Africa-Press – South-Africa. The Competition Appeal Court has ruled that there was a breach of merger conditions when Coca-Cola Beverages SA retrenched 368 bargaining unit employees in 2019.
The ruling, which relates to two mergers involving Coca-Cola, could result in merger approval being revoked – or in an administrative penalty or an order of divestiture if the firm and the Competition Commission cannot agree on a plan to remedy the breach.
The two mergers included conditions intended to protect employees who were members of the bargaining unit from retrenchment as a result of the mergers.
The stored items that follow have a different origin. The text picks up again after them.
Relaxed structures: ZnCd2Se2Te

One point defect at a time was put into ZnCd2Se2Te: Se vacancy (next to 3 Cd and 1 Zn); Zn-on-Te antisite. The perfect cell has 24 atoms. Its lattice was held, and the atoms relaxed.

A neutral Se vacancy (next to 3 Cd and 1 Zn) in ZnCd2Se2Te (P3m1), 24-atom cell, relaxed in r2SCAN (VASP):
23
Lattice="8.6684 0 0 -4.3342 7.507 0 0 0 10.6118" pbc="T T T"
Zn 8.6 0.072 0.26
Te 2.144 1.35 0.679
Te 6.391 1.321 0.748
Te 4.293 5.025 0.692
Te -0.02 5.03 0.768
Cd 2.13 1.321 3.572
Cd 6.521 1.251 3.61
Cd 0.049 4.967 3.632
Cd 4.261 5.009 3.574
Se -2.178 6.266 4.407
Se 4.324 2.515 4.475
Se -0.015 2.477 4.609
Se 2.167 6.281 4.568
Cd -1.621 5.945 6.941
Cd 4.147 2.662 7.16
Cd -0.353 1.571 7.253
Cd 2.641 6.581 7.329
Se 1.992 3.954 7.882
Se 4.403 0.095 7.99
Se 6.525 3.631 7.987
Zn 2.097 3.86 10.278
Zn -2.159 3.826 10.416
Zn -0.072 7.483 10.418

A neutral Se vacancy (next to 3 Cd and 1 Zn) in ZnCd2Se2Te (P3m1), 24-atom cell, relaxed in PBE (VASP):
23
Lattice="8.7624 0 0 -4.3812 7.5884 0 0 0 10.7193" pbc="T T T"
Zn 8.707 0.079 0.328
Te 6.462 1.342 0.749
Te 2.18 1.383 0.708
Te 4.361 5.08 0.721
Te -0.005 5.091 0.771
Cd 2.163 1.335 3.624
Cd 6.596 1.266 3.63
Cd 4.318 5.053 3.623
Cd 0.049 5.016 3.656
Se 4.381 2.537 4.527
Se -2.192 6.33 4.45
Se -0.014 2.502 4.638
Se 2.19 6.346 4.582
Cd -1.649 6.018 7.011
Cd 4.208 2.707 7.236
Cd -0.448 1.534 7.276
Cd 2.603 6.613 7.371
Se 2.036 4.002 7.968
Se 4.428 0.106 8.076
Se 6.605 3.679 8.069
Zn 2.145 3.92 10.387
Zn -2.165 3.878 10.524
Zn -0.081 7.571 10.533

A neutral Zn-on-Te antisite in ZnCd2Se2Te (P3m1), 24-atom cell, relaxed in r2SCAN (VASP):
{"group": "P3m1", "cell": {"a": 8.668, "c": 10.612}, "sites": [["Cd", "1a", 0, 0, 0.3803], ["Cd", "1b", "1/3", "2/3", 0.6771], ["Cd", "3d", 0.0071, 0.5036, 0.3304], ["Cd", "3d", 0.3335, 0.1667, 0.6739], ["Se", "1b", "1/3", "2/3", 0.4245], ["Se", "1c", "2/3", "1/3", 0.756], ["Se", "3d", 0.1659, 0.3319, 0.7584], ["Se", "3d", 0.3406, 0.1703, 0.4207], ["Te", "3d", 0.0009, 0.5004, 0.0666], ["Zn", "1a", 0, 0, 0.0447], ["Zn", "1c", "2/3", "1/3", 0.988], ["Zn", "3d", 0.1616, 0.3231, 0.9932]]}

A neutral Zn-on-Te antisite in ZnCd2Se2Te (P3m1), 24-atom cell, relaxed in PBE (VASP):
{"group": "P3m1", "cell": {"a": 8.762, "c": 10.719}, "sites": [["Cd", "1a", 0, 0, 0.3775], ["Cd", "1b", "1/3", "2/3", 0.6755], ["Cd", "3d", 0.0064, 0.5032, 0.3318], ["Cd", "3d", 0.3334, 0.1667, 0.6736], ["Se", "1b", "1/3", "2/3", 0.4233], ["Se", "1c", "2/3", "1/3", 0.7557], ["Se", "3d", 0.1661, 0.3322, 0.758], ["Se", "3d", 0.3404, 0.1702, 0.4208], ["Te", "3d", 0.0001, 0.5001, 0.0679], ["Zn", "1a", 0, 0, 0.0468], ["Zn", "1c", "2/3", "1/3", 0.9878], ["Zn", "3d", 0.1635, 0.3271, 0.9924]]}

The first merger, between SABMiller, the Coca-Cola Company and Gutsche Family Investment, was approved by the Competition Tribunal in 2016, resulting in the formation of Africa’s largest bottling operations, Coca-Cola Beverages Africa (CCBA). The next merger transaction took place a just over a year later in 2017, when Coca-Cola acquired SABMiller’s CCBA stake.
In 2019, the beverage maker’s local subsidiary, Coca-Cola Beverages South Africa, retrenched the 368 employees in the bargaining unit.
The Competition Commission then issued a Notice of Apparent Breach, which was set aside by the Competition Tribunal last year on the grounds that it believed CCBA had complied with the conditions of the merger.
The CCBA had argued that the retrenchment process was necessary at the time due to macroeconomic challenges, the government’s implementation of the sugar tax and raw material price increases.
The tribunal made its decision after weighing up CCBA’s reasons for the retrenchments, concluding that they didn’t constitute a merger breach.
The commission then approached the appeal court, which last week upheld the commission’s appeal that CCBA had breached merger conditions. It also granted a cost order against CCBA.